- _Work to complete_
Below are the entries to work from; restate word for word the portion that opens with the line containing "16. β-AlF6K3: MS2" and closes with the line containing "direction 8.6 ps |", keeping both.

- _Records for the task_
»»

Calculated properties

CdCN₂ (R3̄m, no. 166), strained +2.4% in shear between [112̄0] and [0001] by TASK → computed minimum direct band gap 4.064 eV
CrV₃N₄ (R3̄m, no. 166) by SCAN+rVV10 (remark: doubtful) → net magnetization 0.12 μ_B/atom
Bi₃Cu₂Ag₄Au₃ (P3m1, no. 156) by DFT (r2SCAN) → atomic volume 20.8 Å³ per atom
HgTe (F-43m), -3% biaxial strain in the (110) plane by r2SCAN-L → strain energy E_s 11.43 meV/atom, average of the two in-plane principal stresses (tension taken as positive) -1.661 GPa
RuMnLaBaO₆ (I4̄, no. 82) by mBEEF → net magnetization 0.60 μ_B/atom
NiCe (Pm3̄m, no. 221) by DFT (r2SCAN) → electronic DOS in a window of about ±0.2 eV centered on the Fermi energy 2.309 states/eV per atom, mean Fermi velocity ⟨v_F⟩ 1.961 10⁵ m/s, shear modulus (VRH average) 6.92 GPa, polycrystalline Young's modulus (Hill) 20.21 GPa, total energy with respect to the Cmcm structure 100.4 meV/atom, Voigt-Reuss-Hill Poisson ratio ν_VRH 0.461
SnS2, sheet, +2% biaxial strain in its plane by HSE06@PBE → computed minimum direct band gap 2.672 eV
SnZnAg₂S₄ (Aem2, no. 39) by r2SCAN50 (remark: doubtful: it includes the strain energy of another functional's geometry) → relative energy vs. I4̄2m ordering -3.236 meV/atom
Al₄IrCaSi₂ (P4/mmm, no. 123) by DFT (PBEsol) → atomic volume 17.9 Å³ per atom
PbSi₄O₉ (C2, no. 5) by DFT (r2SCAN) → K_0 150 GPa
BiInLiCs (R3m, no. 160) by DFT (PBEsol) (remark: doubtful) → static k value 18.7
ZrRb₂I₃Br₃ (R3̄m, no. 166), P = 2 GPa by DFT (PBEsol) → atomic volume 33.8 Å³ per atom
Al₄MoLa (Pmma, no. 51), lattice fixed to that of LaFeAl₄ by DFT (r2SCAN) → electronic DOS in a window of about ±0.4 eV centered on the Fermi energy 0.480 states/eV per atom, spin polarization near E_F 11.06 %, maximum local spin moment 0.702 Bohr magnetons
Cr₂MgO₄ (Fd3̄m, no. 227) by MGGAC (remark: not the ground state) → maximum local spin moment 2.888 Bohr magnetons [experiment: ordered moment = 2.63 μB (for Cr, 4.2 K)]
Mg2Zn3O5 (Imm2), -1.5% biaxial strain in the (001) plane by rigid-ion Morse (force field) → atomic volume 11.8 Å³ per atom
Na2ZnCdAs2 (P-4m2) by DFT (r2SCAN) → ΔE_f -0.49 eV atom⁻¹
Computed values

Calculations on C at the Σ9 (114)[1-10] symmetric tilt grain boundary in fcc Cu (interstitial, 0.92 solute atoms per nm²) with r²SCAN + Landauer transport (remark: this method missed its lab check on pure metals' clean boundaries; a lower structure may exist; may not be converged) yield an added area-specific resistance vs. the undoped boundary of 0.111 fΩ m², a RA product of 0.229 fΩ m², a 1 − T̄ (T̄ = mean electron transmission probability) of 20.6 % and an areal Landauer conductance of 0.8987 ×10¹⁵ S/m².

Calculated properties

When Mo4CoGaSe2S6 in R3m is calculated with DFT-r2SCAN, the formation energy per atom is -0.76 eV per atom.
When Sc6Se5S in C2/m is calculated with DFT-PBEsol, the formation energy per atom is -1.76 eV per atom.
We ran vdW-DF-cx on Ba2HgSb2 in Cmc21 (remark: doubtful: it includes the strain energy of another functional's geometry) and found that its formation energy per atom is -0.97 eV per atom.
When BaRh4Sn6 in I-42m is calculated with optB88-vdW (remark: doubtful: it includes the strain energy of another functional's geometry), the formation energy per atom is -0.38 eV per atom.
When Zr3TiV8N4 in I4mm is calculated with SG4, the formation energy per atom is -0.92 eV per atom.
We ran PET-OMat-S (machine-learned potential) on Sc2Pd2Pb in P4/mbm and found that its formation energy per atom is -0.77 eV per atom.
We ran DFT-HSE06 on Sr4Ca3 in I4/mmm (remark: doubtful: it includes the strain energy of another functional's geometry) and found that its formation energy per atom is 0.03 eV per atom.
When ScO2 in C2/m is calculated with DFT-HSE06, the formation energy per atom is -3.03 eV per atom.
We ran r2SCAN+D3(BJ) on Rb2PdO2 in Cmc21 and found that its formation energy per atom is -1.15 eV per atom.
We ran PET-OMat-S (machine-learned potential) on Nb3MoRu2 in Cmmm and found that its formation energy per atom is -0.20 eV per atom.
When ordered Cs0.75Rb0.25F2 in Immm is calculated with DFT-r2SCAN, the formation energy per atom is -1.86 eV per atom.
We ran DFT-PBEsol on Pt12Ni3Cu in P4/mmm and found that its formation energy per atom is -0.07 eV per atom.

1. CuIn3K2Se6 (space group C2/c): vdW-DF-cx calculated smallest direct band-gap energy E_g,dir 0.74 eV
2. monoclinic As2Te3: RPBE (remark: it relaxed far from the starting structure; from a calculation that gave no moduli) elastic tensor component C11 1.0 GPa, elastic tensor component C12 0.4 GPa, elastic tensor component C13 0.7 GPa, elastic tensor component C33 13.6 GPa, elastic tensor component C44 14.1 GPa, elastic tensor component C66 0.1 GPa
3. Y5Si3 (space group P63/mcm): SCAN cell volume per atom 24.7 Å3/atom
4. BaGd2ZnO5 (space group Pnma): B3LYP formation energy per atom -3.06 eV atom⁻¹
5. IIn (space group Cmcm), cell and ions relaxed in r2SCAN+rVV10: TASK calculated electronic band gap 2.02 eV
6. C54 Si2Ti: r²SCAN+rVV10 shear modulus (isotropic average) 124 GPa, isotropic Young's modulus 292 GPa, polycrystalline Poisson's ratio ν 0.179, elastic tensor component C11 345 GPa, elastic tensor component C12 23.0 GPa, elastic tensor component C13 87.6 GPa [experimental value: shear modulus = 115 GPa, Young's modulus = 255.6 GPa (ceramic, 293 K, hot pressed, grain size 20-30 um), Poisson's ratio = 0.188 (single crystal, Hill average of Nakamura's measured elastic constants)]
7. delta-AuSn: r²SCAN+D3 unit-cell edge length a 4.326 Å, cell parameter along the c axis 5.575 Å [experimental value: a = 4.323, c = 5.517 Å (δ)]
8. cubic perovskite CoF3Rb: BLYP (remark: of the electrons alone, at long wavelengths) index of refraction (n) 1.74, birefringence Δn 0.000 [experimental value: refractive index = 1.504 (powder, at 589 nm, grain immersion)]
9. Ba3Dy2P4S16 (space group Pbcn): HSE06+D3 (remark: 4f levels left out) calculated electronic band gap 3.35 eV
10. BBr3O7Pb7 (space group C2/c): r²SCANh cell volume per atom 21.7 Å3/atom [experimental value: volume = 21.17 Å³/atom (293 K, diffraction)]
11. ZrAu2 (space group I4/mmm): DFT-r2SCAN (remark: in its own antiferromagnetic order) net spin moment 0.00 μ_B/atom
12. YAP (AlO3Y): HSEsol cell volume per atom 9.9 Å3/atom [experimental value: AlO3Y (P63/mmc): volume = 12.34 Å³/atom (diffraction)]
13. dolomite (C2CaMgO6): HSEsol cell volume per atom 10.4 Å3/atom [experimental value: volume = 10.72 Å³/atom (diffraction)]
14. AsBrHg3S4 (space group P63mc): r²SCAN0 calculated electronic band gap 3.31 eV [experimental value: band gap = 2.43 eV (optical absorption)]
15. AgAuTe4 (space group P2/c): HSE06+D3 unit-cell edge length a 8.821 Å, cell parameter along the b axis 4.381 Å, cell parameter along the c axis 9.992 Å, lattice parameter β 124.18 degrees [experimental value: b = 4.478 Å (X-ray structure refinement, on the paper's own axes)]
16. β-AlF6K3: MS2 unit-cell edge length a 13.307 Å, cell parameter along the c axis 8.591 Å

Computed values

| Compound | Space group | System | Theory | Result |
|---|---|---|---|---|
| AuAgSe | P21 | T/K = 300 | r2SCAN+rVV10 | median group velocity of heat-carrying phonons along the direction of lowest thermal conductivity 0.79 km s⁻¹; median lifetime of heat-carrying phonons along the direction of lowest thermal conductivity 13 ps |
| monoclinic MnCuO2 | - | T/K = 600 | r2SCAN+U | v_median of heat carriers along the axis of largest κ 3.6 km s⁻¹; median lifetime of phonons carrying heat along the best-conducting direction 8.6 ps |
| RbAlF4 | Pmmn | at 300 K | r2SCAN | median group velocity of heat-carrying phonons along the direction of lowest thermal conductivity 1.7 km s⁻¹; median lifetime of heat-carrying phonons along the direction of lowest thermal conductivity 1.5 ps |
| PrBr3 | P63/m | T/K = 300 | r2SCAN+rVV10 | v_median of heat carriers along the axis of largest κ 1.5 km s⁻¹; median lifetime of phonons carrying heat along the best-conducting direction 4.4 ps |
| TbPS | Pnma | at 300 K | r2SCAN | median group velocity of heat-carrying phonons along the direction of lowest thermal conductivity 1.9 km s⁻¹; median lifetime of heat-carrying phonons along the direction of lowest thermal conductivity 21 ps |
| KPaAs2 | R-3m | at 300 K | r2SCAN+rVV10 | median group velocity of heat-carrying phonons along the direction of lowest thermal conductivity 1.1 km s⁻¹; median lifetime of heat-carrying phonons along the direction of lowest thermal conductivity 25 ps |
| HfCuRbSe2S | Cmcm | T/K = 300 | r2SCAN | v_median of heat carriers along the axis of largest κ 1.7 km s⁻¹; median lifetime of phonons carrying heat along the best-conducting direction 8.1 ps |
| Nb2SrO4 | Pbcm | T/K = 300 | r2SCAN | v_median of heat carriers along the axis of largest κ 2.9 km s⁻¹; median lifetime of phonons carrying heat along the best-conducting direction 10 ps |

DFT results

compound  method  remark  refractive index at 633 nm
amorphous In82Hf18 oxide  r²SCAN with HSE06's shift  a learned potential made the glass  2.090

««

- _Expected answer_
16. β-AlF6K3: MS2 unit-cell edge length a 13.307 Å, cell parameter along the c axis 8.591 Å

Computed values

| Compound | Space group | System | Theory | Result |
|---|---|---|---|---|
| AuAgSe | P21 | T/K = 300 | r2SCAN+rVV10 | median group velocity of heat-carrying phonons along the direction of lowest thermal conductivity 0.79 km s⁻¹; median lifetime of heat-carrying phonons along the direction of lowest thermal conductivity 13 ps |
| monoclinic MnCuO2 | - | T/K = 600 | r2SCAN+U | v_median of heat carriers along the axis of largest κ 3.6 km s⁻¹; median lifetime of phonons carrying heat along the best-conducting direction 8.6 ps |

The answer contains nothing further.